Policy Studies for Educational Leaders
by Frances Fowler

It took a while for me to warm to this book, but I eventually did. It is certainly thorough, though sometimes a little repetitive. This is the book that defined economic growth as a major American value, and that blew me away. Defining the obvious difficult, and this is what Fowler has done.
Hardball
by Chris Matthews

I loved this book and read it over a few evenings in the cabin by candlelight. This is exactly a manual over how to develop and wield political capitol, complete with illustrations from notable politicians in recent history. Very, very interesting.
The Shack
by Paul Young

I don't know if it really answered those unanswerable questions, but it was certainly an interesting perspective on them. There can be nothing worse than losing a child, and getting inside the pain of a father in that circumstance is hard. A refreshing and attractive look at the Triune God, but approach it as the fiction that it is.
School Leadership that Works
by Robert Marzano, Waters, and McNulty

Marzan (et al.) is one of those big names in education, and righfully so. We should approach all problems with his approach: objectively look at what had been done in the past and see what the research says works best, and then do that. Not always entertaining reading, but always meticulous and evidence based.
Holding Sacred Ground: Essays on Leadership, Courage, and Endurance in Our Schools
by Carl Glickman

I didn't read all of this, but just a few of the included essays.
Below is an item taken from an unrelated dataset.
Computed values

optB88-vdW//rev-vdW-DF2 predicts that the reaction iPr-dad* → CH3CH(CH2)NCHCHNCH(CH3)CH3* + H* on Ni-terminated δ-Ni2Si(100) (axes b < a < c) (iPr-dad: 1,4-diisopropyl-1,4-diazabutadiene) (remark: not checked against measurements) has a reaction energy for separately adsorbed reactants and products of 0.74 eV. HISS gives interstitial hydrogen near the interface between amorphous HfO2 and the underlying amorphous InGa3Zn2O8 (1.1 Å from interface 1 in a-InGa3Zn2O8, bonded to 1 O for q = +1 and to 2 Zn for q = -1) (remark: one site in one model; one charge is only metastable; the glass itself may hold the carrier; the same calculation in HSE06 missed its lab check) an ε(+1/-1) − E_VBM, a-InGa3Zn2O8 of 4.53 eV. PBEsol (partly with r2SCAN force constants) + T-matrix and Boltzmann transport gives a Mn atom occupying a Ge lattice site in zinc-blende Ge0.5Si0.5 (ordered supercell, q = 0, 3 unpaired spins) (remark: the same calculation in r2SCAN missed its lab check; leaves out scattering by the defect's spin or reorientation; rough, as its electronic state depends on the k-points; the real, disordered material conducts heat much less well) a phonon thermal conductivity at 300 K and a defect density of 1 × 10¹⁷ cm⁻³ of 106 W/m·K, a k_L (300 K, defect conc. 1e18 cm⁻³) of 92.8 W/m·K, a lattice thermal conductivity at 300 K for a defect concentration of 1 × 10¹⁹ cm⁻³ of 60.7 W/m·K, a lattice contribution to the thermal conductivity at 300 K with 1 × 10²⁰ defects per cm³ of 25.3 W/m·K and a phononic thermal conductivity at 300 K with 1 × 10²¹ defects per cubic centimetre of 7.49 W/m·K. r2SCAN predicts that a Zn atom (neighbours O at 1.89, 1.94 and 1.97 Å; H at 1.75 and 1.83 Å; nearest metal Ga at 2.73 Å; 1.75 Å from the defect) at an O vacancy holding two H (charge +1; as two H on metals; the missing O was bonded to 2 Ga and 1 Zn; nearest metals Zn at 1.8 Å, Ga at 1.9 Å, Ga at 2.2 Å, Ga at 3.0 Å and Ga at 3.3 Å) in amorphous Ga-Zn-O with Ga:Zn = 2:1 (remark: a learned potential made the glass; the structure isn't a minimum in HSE06; this form is never the stable one in HSE06) has an atomic s spin population ρ_s in the PAW sphere of -0.010 electrons, an α minus β p-electron population in the atom's PAW sphere of -0.008 electrons and a l = 2 spin population in the atom's PAW augmentation sphere of 0.065 electrons. r2SCAN gives H in an interstitial position adjacent to O in an interstitial position in beta-Si3N4 (overall spin moment 1 μB when the defect charge is 0, 0 μB when it is -1, metastable arrangement when it is -1) (remark: one charge is never the lowest (negative U); such values missed their lab check) an effective vibrational quantum ħΩ at charge 0 along the generalized coordinate Q between charge states 0 and -1 of 42 meV, a Franck–Condon energy E_FC in final charge state -1, from the ground-state geometry of initial charge state 0 of 1.34 eV, a Huang–Rhys S of the final charge state -1 after a vertical transition at the geometry of charge state 0 of 23, an effective vibrational quantum ħΩ at charge -1 along the generalized coordinate Q between charge states 0 and -1 of 52 meV and a full width at half maximum of the emission band at 0 K for electron capture at charge 0 of 0.65 eV. a collision-limit estimate on PBE0-D3(BJ) predicts that the gas-phase reaction Mg(vinyl)Cl → MgCl + vinyl (remark: not checked against measurements) has a maximum possible log10 k∞ at 200 °C, k∞ in s⁻¹ of -13.2, a maximum possible log10 k∞ at 300 °C, k∞ in s⁻¹ of -7.8 and a maximum possible log10 k∞ at 400 °C, k∞ in s⁻¹ of -4.0. PBE0-D3(BJ) predicts that gaseous VPhCl3 has a V-C bond length (central atom to ligand) of 1.962 Å, a V-Cl bond length (central atom to ligand) of 2.140 Å, an IAO charge on the central V of 1.19 e and an atoms-in-molecules (AIM) charge of the central V atom of 1.82 e. HSE06 gives an adatom of Ni on free-standing monolayer 1T-PtSe2 (remark: may be a broken-symmetry spin state; such sites, shapes and spins missed their lab check) a total spin magnetization for charge state 0 of 0.0 μB. DD-PBE0 on HSE06 geometries gives a F atom occupying a C lattice site adjacent to a Si vacancy in 4H-SiC (4H polytype, charge +2, spin 3/2, on the hexagonal site of Si and the quasi-cubic site of C, about Cs symmetry, nucleus: Si with 4 C at 1.85 to 1.90 Å, 1.85 Å from the atom with the most spin, mean of 2 alike, the lower in isotropic coupling's size of 2 such) (remark: a state with opposed spins is lower; not HSE06's ground state; the isotropic part lacks core polarization) a ²⁹Si Fermi contact term of 10.2 MHz and an axial spin-dipolar term b of the ²⁹Si A-tensor (A∥ = a_iso + 2b) of 0.10 MHz. a mean-field microkinetic model on rev-vdW-DF2 (worse than guessing on published processes) predicts that thermal ALD cycle RuCp(CO)2Et/purge/NH3/purge for Ru growth on Ru(10-15) (doses: 10 Pa for 2 s then 100 Pa for 10 s, with 5 s purges) (remark: this model missed its lab check; every site acts as a step edge in the model; the precursor already loosens a ligand as it lands; the model has no sink for the precursor's carbon, so any that stays limits growth; no growth of Ru, with solid C favoured; that may be false, as this functional puts deposition too far uphill) has a net Ru GPC at 100 °C of 0.00 atoms/nm², a net Ru GPC at 200 °C of 0.00 atoms/nm², a net Ru GPC at 300 °C of 0.00 atoms/nm² and a net Ru GPC at 400 °C of 0.015 atoms/nm². harmonic transition-state theory on r2SCAN+rVV10//rev-vdW-DF2 gives splitting of chemisorbed CH2CN into adsorbed CHCN and a hydrogen adatom on Si-terminated CoSi2(111) (remark: the same calculation in rev-vdW-DF2 missed its lab check on barriers) a log10(k_f/s⁻¹) at 200 °C of 3.0, a log10(k_f/s⁻¹) at 300 °C of 5.0, a log10(k_f/s⁻¹) at 400 °C of 6.4 and a log10 of the reverse rate coefficient in s⁻¹ per surface site at 300 °C, for unit coverages of the reacting species of 4.5. r2SCAN+rVV10 gives a top Al atom (originally bonded to 5 F) carrying 1 NMe3 on 5-fold site of α-AlF3(01-12) (surface unit cell of 1.92 nm²) a Bader partial charge on the aluminum atom of 2.64 e, a Σq_Bader over the ligands of 0.08 e, an outward shift of the Al atom of 0.40 Å, a shortest Al-surface bond distance, d_min of 1.78 Å and a number of unbroken bonds between the Al atom and the surface of 5. r2SCAN gives N_O in a-InGaZnO4 (averaged over sites) (remark: a learned potential made the glass; not checked against measurements, and a related check on crystals missed; a single hole may be bound too weakly) an effective correlation energy U of 0.43 eV. r2SCAN + T-matrix and Boltzmann transport gives a substitutional Zn atom in Si (1E20 defects/cc, defect charge -2, free-carrier scattering off) (remark: this method missed its lab check on dopants that give free carriers) a k_L (T = 300 K, boundary scattering length 20 nm) of 13.3 W/m·K, a k_L (T = 300 K, boundary scattering length 100 nm) of 25.9 W/m·K and a k_L (T = 300 K, boundary scattering length 1000 nm) of 43.3 W/m·K. r2SCAN with HSE06 band edges predicts that H on O's site in ZrSiO4 (I41/amd) (with the pure elements as reservoirs) (remark: not checked against measurements) has a defect formation energy with E_F halfway between the VBM and CBM of 4.58 eV and a stable charge state q at midgap E_F of 1 e. ωB97M-V/SMD//B3LYP-D4 predicts that the aqueous cleavage of the Si-N bond of Si(NHSiH3)3-NH2 (a cluster model of silicon nitride) by water (helped by ethylenediamine) (3 further explicit waters, etchant at 1 mol/L, associative path) (remark: this method missed its lab check; in ωB97M-V/SMD it lies below a neighboring minimum, so is no barrier from that side) has a TS3 free energy vs. free reactants (Si-N bond rupture, 25 °C) of 12.8 kJ/mol.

It is on my list (and my shelf) to revisit some day.
Questions of Character: Illuminating the Heart of Leadership Through Literature
by Joseph Badaracco Jr.

Badarraco takes works of serious literature and mines them for lessons in life and leadership. Mildly interesting and somewhat insightful, this is a book I could have written, which doesn't endear it to me.
Integrating Differentiated Instruction + Understanding by Design
by Carol Ann Tomlinson and Jay McTighe

This is a great resource for the classroom teacher that integrates two well known approaches into one whole, as it should be.
Leadership and the New Science
by Margaret Wheatley

Enough people have insisted that this is a great book, that I feel like it must be, but I just didn't get it. It delves deeply into theoretical physics and chaos theory and from these fields draws lessons for leadership. Perhaps I was just trying to read it too late at night, and by candlelight. It reminded me of the first time I saw My Dinner with Andre. I kept nodding off, and every time I woke up I felt like I was in exactly the same place. Maybe I'll try it again someday.
Leadership on the Line
by Ronald Heifetz and Marty Linsky

This is the best book I've read this year. I started reading it with pen in hand, underlining key ideas. Then I was bracketing whole paragraphs, and resisting the temptation to bracket whole pages. Every page is like that. A great work on life and leadership that should be read by everyone who is any capacity of leadership... leaders of schools, business, churches, communities, or even of families. This is highly recommended (by me).
The Power of Their Ideas
by Deborah Meier

Meier presents a very strong defense of the public school system that gets its strength from convincing demonstrations of what a school, a class, and an experience can be.